Taíno people over the age of fourteen were expected to pay a tribute of a hawk’s bell full of gold dust or twenty-five pounds of spun cotton every three months; those who failed to do so had their hands cut off. Mutilation and torture was used to control Spanish settlers as well; documents tell of one woman who was stripped naked and paraded through town before having her tongue cut out for suggesting that Columbus was of lowly birth. In 1500, Columbus’s governorship was revoked and he was investigated for the allegations of brutality. Taíno population numbers are still widely debated, but some estimates say that as much as 85 percent of the Native population was dead by the early 1500s. 

Although he wasn’t the first person (or even the first European) to reach the Americas, Columbus does deserve credit for connecting the Eastern and Western Hemispheres in a way they had not been before. However, acknowledging his role in history is vastly different from putting the man on a literal pedestal. Indigenous activists have clearly laid out why public statues of someone who so horrifically brutalized their ancestors make them feel unwelcome. 

Still, some people argue that this is a slippery slope; everyone has skeletons in their closet and Columbus’s just happened to be legion and literal. Martin Luther King Jr. cheated on his wife and Mahatma Gandhi was an anti-Black racist; no one is perfect. This is completely true. Statues created to celebrate people will always be problematic, because even those of us who accomplish monumental things are only human.

So instead of lionizing an individual, statues should be constructed for educational purposes. The Waterfront Park statue fails this test as well. Instead of meaningful information about who Columbus was, its pedestal is etched with the names of its donors. Even if it did have information about Columbus himself, the statue would still fail to educate the public, because everything about him that could fit on a plaque is already common knowledge. The chances of someone strolling through Waterfront Park, coming across the statue, and discovering for the first time the existence and achievements of a man named Christopher Columbus are slim to none. The same is true for statues of George Washington or Abraham Lincoln; when it comes to major historical figures, statues just aren’t the most effective way to further our collective education. 

The best statues, in fact, are of historical figures who few have heard of before. Without a statue, Columbus’s life story will still be taught in schools across the country; can the same be said of Josephine St. Pierre Ruffin, a Boston civil rights activist, suffragist, and editor of the first national newspaper by and for African American women? Or if residents of the North End would prefer another Italian, can the same be said of Nicola Sacco and Bartolomeo Vanzetti, two immigrants executed in Boston in 1927 for a murder they didn’t commit—a punishment widely believed to have been motivated by their anarchist political alignments? 
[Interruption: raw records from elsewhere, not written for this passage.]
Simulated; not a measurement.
{"formula": "Ti4GaCN2", "space_group": "P6_3/mmc", "property": "orbital make-up of the electronic states", "method": {"name": "r²SCAN, with Löwdin's projections of the states", "program": "our DFT code", "known_error": "In our tests on 61 crystals, our DFT code and VASP agreed within 0.05 eV on a centre and 1 point on a share nine times in ten, but another choice of orbitals often changes a share by 10 to 60% of itself, and typically moves a centre by 0.1 eV, or by 0.3 for an early metal's d and 0.7 for a metal's p."}, "notes": ["Our DFT code projects the states on free atoms' orbitals, made orthogonal by Löwdin's method, and our own script averages over energy, so counts and shares are approximate.", "A shell's centre is the mean energy of the middle 80% of its filled states, over all its element's atoms, and its marks are the means around their 10% and 90% points. Its count includes its share of the bonds, so a formally empty shell has one too.", "What a shell has below the lowest energy that is counted, as in the 2s bands of N, O and F, is left out, so its count can be short.", "Energies are from the Fermi level, and states are counted down to −12 eV, or −17 for Ga 4s. A shell may have gaps between its marks, so its centre is a mean and needn't be a level. Weight in a distant band can pull a mark far out, and the centre too.", "Densities of states are of both spins, and are converged to about 5%, except beside narrow peaks and in dips. Those at the Fermi level are averaged over about 0.1 eV, so beside a steep edge they take in its tail.", "The rest of the states lies in shells that aren't named, such as most elements' outer s, or in no orbital, as between the atoms. Most metals' empty p shells aren't projected on, so their neighbours' counts and shares take in part of that weight."], "values": {"filled_shells": {"Ti 3d": {"electrons_per_atom": 2.6, "centre_eV": -3.1, "lower_mark_eV": -6.4, "upper_mark_eV": -0.3}, "Ga 4s": {"electrons_per_atom": 1.2, "centre_eV": -6.19, "lower_mark_eV": -9.1, "upper_mark_eV": -2.9}, "Ga 4p": {"electrons_per_atom": 2.3, "centre_eV": -2.81, "lower_mark_eV": -7.2, "upper_mark_eV": -1.1}, "C 2p": {"electrons_per_atom": 3.4, "centre_eV": -3.57, "lower_mark_eV": -5.6, "upper_mark_eV": -2.0}, "N 2p": {"electrons_per_atom": 4.1, "centre_eV": -5.32, "lower_mark_eV": -6.6, "upper_mark_eV": -3.8}}, "states_at_the_fermi_level_per_eV_per_atom": 0.5, "mean_states_per_eV_per_atom_in_ranges_from_the_fermi_level": {"−1.5 to 0 eV": 0.33, "−0.3 to 0 eV": 0.61, "0 to 0.3 eV": 0.32, "0 to 1.5 eV": 0.47}, "shares_at_the_fermi_level_percent": {"Ti 3d": 85, "C 2p": 5, "N 2p": 5, "Ga 4p": 2, "the rest": 3}, "states_at_the_fermi_level_per_eV_per_atom_of_its_element": {"Ti 3d": 0.85, "Ga 4s": 0.007, "Ga 4p": 0.084, "C 2p": 0.2, "N 2p": 0.09}}, "structure": {"cell": {"a": 3.015, "c": 23.093}, "sites": [["Ti", "4e", 0, 0, 0.1568], ["Ti", "4f", "1/3", "2/3", 0.0534], ["Ga", "2c", "1/3", "2/3", 0.25], ["C", "2a", 0, 0, 0], ["N", "4f", "1/3", "2/3", 0.6084]], "relaxed_in": "r²SCAN", "starting_structure": "a calculated one, made by putting other elements into a structure from the Materials Project or the Crystallography Open Database and relaxing it with the learned potential PET-OMat"}, "ground_state": {"method": "r²SCAN", "program": "our DFT code", "energy_above_hull_meV_per_atom": 11, "magnetic_order": "none"}, "notes_on_the_results": {"notes": ["Within 1.5 eV of the Fermi level the density of states, per eV and atom and averaged over about 0.1 eV, is highest (0.80) at +1.15 eV. Within 1.5 eV of the Fermi level it is lowest (0.17) at +0.45 eV."]}, "run_times": {"this_property": ["Our DFT code, r²SCAN single point with density of states (16 atoms, 588 k-points, 1,875-point k-mesh for the density of states): 24 s on 16 vCPUs (AMD EPYC)."]}}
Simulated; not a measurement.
{"formula": "V12PtSn3", "space_group": "Pmmm", "property": "altermagnetism and spin splitting", "method": {"name": "r²SCAN", "program": "dft", "known_error": "Its classing of a given order agreed with a second analysis for all 137 antiferromagnets in our tests, so it is as sure as the calculated order and structure."}, "notes": ["In the calculated order, spins are opposed in all of the V3–V3 pairs at 2.32 Å and in all of the V1–V1 pairs at 2.39 Å. An element's sites are numbered as they come in the structure. The real crystal's pattern can be another.", "The values leave out spin–orbit coupling.", "The remaining notes are on the crystal's structure and ground state.", "r²SCAN can give a metal moments that are too large, or that the real one lacks, and can choose the wrong order."], "caution": "The crystal's structure or ground state is in some doubt; see the notes after the results.", "values": {"is_altermagnet": false, "largest_spin_moment_within_a_sphere_μB": 1.32, "best_other_order_less_best_altermagnet_meV_per_magnetic_atom": -14}, "structure": {"cell": {"a": 4.956, "b": 4.926, "c": 9.867}, "sites": [["V", "2m", 0, 0.2577, 0], ["V", "2n", 0, 0.2496, 0.5], ["V", "2s", 0.5, 0, 0.1176], ["V", "2s", 0.5, 0, 0.3688], ["V", "4x", 0.2536, 0.5, 0.242], ["Pt", "1f", 0.5, 0.5, 0], ["Sn", "1h", 0.5, 0.5, 0.5], ["Sn", "2q", 0, 0, 0.2495]], "relaxed_in": "r²SCAN", "starting_structure": "a calculated one from the Alexandria database"}, "ground_state": {"method": "r²SCAN", "program": "dft", "energy_above_hull_meV_per_atom": 38, "magnetic_order": "antiferromagnetic"}, "notes_on_the_results": {"notes": ["It isn't an altermagnet, since a translation takes one spin's atoms to the other's, which makes the two spins' bands the same at every k-point. Of the orders that were searched, the best altermagnet lies 14 meV per V higher. That compares the best order of each sort on the structure and k-points of the search's rougher runs, and so leaves out what each gains by relaxing.", "The remaining notes are on the crystal's structure and ground state.", "In its magnetic order, a distortion shifts atoms by up to 0.01 Å, which is averaged out in the structure that is given."]}}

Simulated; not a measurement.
{"formula": "CaCu2GaF8", "space_group": "C2/m", "property": "surface energy and work function", "of": {"face": "(0 1 0)", "termination": "2 F, with CaCu2GaF4 at 1.28 Å beneath it as cut"}, "method": {"name": "r²SCAN on a slab", "program": "dft", "known_error": "In our r²SCAN tests on four faces of Fe and Ni, work functions were 0.25 to 1.0 eV too low, and Fe's mean surface energy matched measurement; other magnets' are untested."}, "notes": ["The slab was started in the crystal's magnetic order, and no other was tried at the face.", "The surface stress is rough: in our test on one face of a metal, it went from 0.8 to 1.9 N/m with the mesh and the thickness.", "The moments are sizes, for each element's outermost atoms, however deep those lie. Each is within a sphere whose radius is about 0.4 of its atom's shortest bond, so a change in that bond at the face changes the value by that alone.", "The cut breaks 8.8 Cu–F (2.09 Å) bonds per nm², for the two new faces together.", "The slab is bare and stoichiometric. A learned potential (PET-OMat) chose its cut and starting positions, from which r²SCAN relaxed it. A reconstruction may have been missed, and no other thickness was tried.", "The remaining notes are on the crystal's structure and ground state.", "Without a U, r²SCAN can turn an insulating oxide or halide with moments into a metal.", "r²SCAN can give a metal moments that are too large, or that the real one lacks, and can choose the wrong order."], "caution": "Some of these results are doubtful; see the notes after them.", "structure": {"cell": {"a": 6.893, "b": 6.727, "c": 6.633, "beta": 95.32}, "sites": [["Ca", "2a", 0, 0, 0], ["Cu", "4i", 0.4836, 0, 0.7425], ["Ga", "2c", 0, 0, 0.5], ["F", "4i", 0.2755, 0, 0.518], ["F", "4i", 0.3186, 0, 0.0277], ["F", "8j", 0.0042, 0.1909, 0.7129]], "relaxed_in": "r²SCAN", "starting_structure": "a calculated one from the Alexandria database", "slab": {"atoms": 48, "thickness_A": 13.5, "surface_cell": {"a": 6.63, "b": 6.89, "gamma": 84.7}}}, "values": {"surface_energy_J_per_m2": 0.25, "work_function_eV": 5.49, "tensile_surface_stress_averaged_over_directions_N_per_m": 1.0, "outer_atoms_move_out_from_slab_middle_A": {"F": 0.0}, "moment_within_spheres_of_topmost_atoms_μB": {"Cu": 0.35}, "their_moment_within_spheres_in_the_crystal_μB": {"Cu": 0.43}}, "ground_state": {"method": "r²SCAN", "program": "dft", "energy_above_hull_meV_per_atom": 83, "magnetic_order": "ferromagnetic", "kind_of_order_is_decided_in_this_method": false}, "notes_on_the_results": {"notes": ["The atoms of so soft a crystal can stay where the learned potential left them, with forces under the limit, so the outer atoms' moves are unsure.", "The remaining notes are on the crystal's structure and ground state.", "The magnetic order is undecided, since the lowest states are too close to rank with confidence.", "The ground state's Fermi level lies about 0.2 eV above a gap of about 0.7 eV, with 1 electron between them for every 12 atoms, and about 0.1 eV below a gap of about 1.4 eV, with 1 hole between them for every 12 atoms."]}, "run_times": {"this_property": ["The learned potential PET-OMat, first guess at the structure, which DFT may not use (12 atoms): 9 s on 4 vCPUs (AMD EPYC).", "The learned potential PET-OMat, screening and relaxations of candidate slabs, 3 runs (at most 96 atoms): from 3.5 min (1 face) to 9.9 min (13 faces) on 16 vCPUs (AMD EPYC), summing to 17 min.", "r²SCAN relaxation in a fixed cell, 3 runs (spin-polarised, cell with vacuum): from 1.9 min (36 atoms, 48 k-points, 6 steps) to 4.9 min (72 atoms, 20 k-points, 7 steps) on 16 vCPUs, summing to 9.7 min.", "r²SCAN single point, 6 runs (spin-polarised): from 50 s (12 atoms, 1,512 k-points) to 3.3 min (72 atoms, 42 k-points, cell with vacuum) on 16 vCPUs, summing to 13 min.", "Together these used 11 vCPU-hours.", "These runs were for 3 cuts of its faces together."]}}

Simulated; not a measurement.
{"formula": "Na3HgF6", "space_group": "R3", "property": "Bader charges", "method": {"name": "r²SCAN, with Bader's analysis of the density", "program": "our DFT code", "known_error": "In our tests on over 100 crystals, our DFT code's and VASP's mean charges of an element differed by 0.01 e in the median, and by about 0.3 e at most, in perchlorates, where our DFT code's match a calculation with all the electrons."}, "notes": ["A Bader charge is not an oxidation state: in a salt it's usually smaller, and in an alloy it also counts how the atoms share the space.", "Our own script averages the atoms' charges, and gives any maximum of the density on a bond between two like atoms of a non-metal or metalloid to those atoms.", "Electrons between the atoms, as in an electride, count as an atom's unless the density has a maximum there.", "The values leave out spin–orbit coupling.", "The remaining notes are on the crystal's structure and ground state.", "Without a U, r²SCAN can turn an insulating oxide or halide with moments into a metal.", "r²SCAN can give a metal moments that are too large, or that the real one lacks, and can choose the wrong order."], "caution": "The crystal's structure or ground state is in some doubt; see the notes after the results.", "values": {"mean_charges_e": {"Na": 0.91, "Hg": 1.54, "F": -0.71}, "mean_basin_volumes_Å3": {"Na": 8.2, "Hg": 16.4, "F": 16.8}}, "structure": {"cell": {"a": 5.732, "c": 15.038}, "sites": [["Na", "3a", 0, 0, 0], ["Na", "3a", 0, 0, 0.2091], ["Na", "3a", 0, 0, 0.4953], ["Hg", "3a", 0, 0, 0.7031], ["F", "9b", 0.0422, 0.3527, 0.7723], ["F", "9b", 0.0454, 0.6734, 0.2745]], "relaxed_in": "r²SCAN", "starting_structure": "a calculated one from the Alexandria database"}, "ground_state": {"method": "r²SCAN", "program": "our DFT code", "energy_above_hull_meV_per_atom": 49, "magnetic_order": "ferromagnetic"}, "notes_on_the_results": {"notes": ["The remaining notes are on the crystal's structure and ground state.", "The Hg ions lie on a symmetry axis and, by a rough count from the net moment, may have their d level partly filled. Uniform strains that split it led to no clearly lower state, but no run started from a Jahn–Teller distortion that alternates from ion to ion. So r²SCAN could have missed a gap that needs such a distortion, or an order of the orbitals or charges."]}, "run_times": {"this_property": ["Our DFT code, r²SCAN single point with Bader charges (10 atoms, 864 k-points, spin-polarised): 36 s on 16 vCPUs (Intel Xeon)."]}}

The less prominent figures of history shouldn’t be hidden away behind class barriers. Some Boston residents might already know about the life of pioneering landscape architect and peace activist Rose Standish Nichols, but they’re likely the ones who have the disposable income and time to visit the Nichols House Museum. Similarly, most of the people who know the story of Boston school desegregation advocate Ruth Batson have the resources to study racial justice or education at universities. Statues of lesser-known historical figures placed in the public sphere give us an honest opportunity to educate ourselves without the class barriers associated with universities and museums.

The city of Boston is still deliberating whether to restore the Waterfront Park Columbus statue or not. I urge them to replace the statue with someone virtually unknown; it’s time to give Bostonians the opportunity to learn a new facet of history.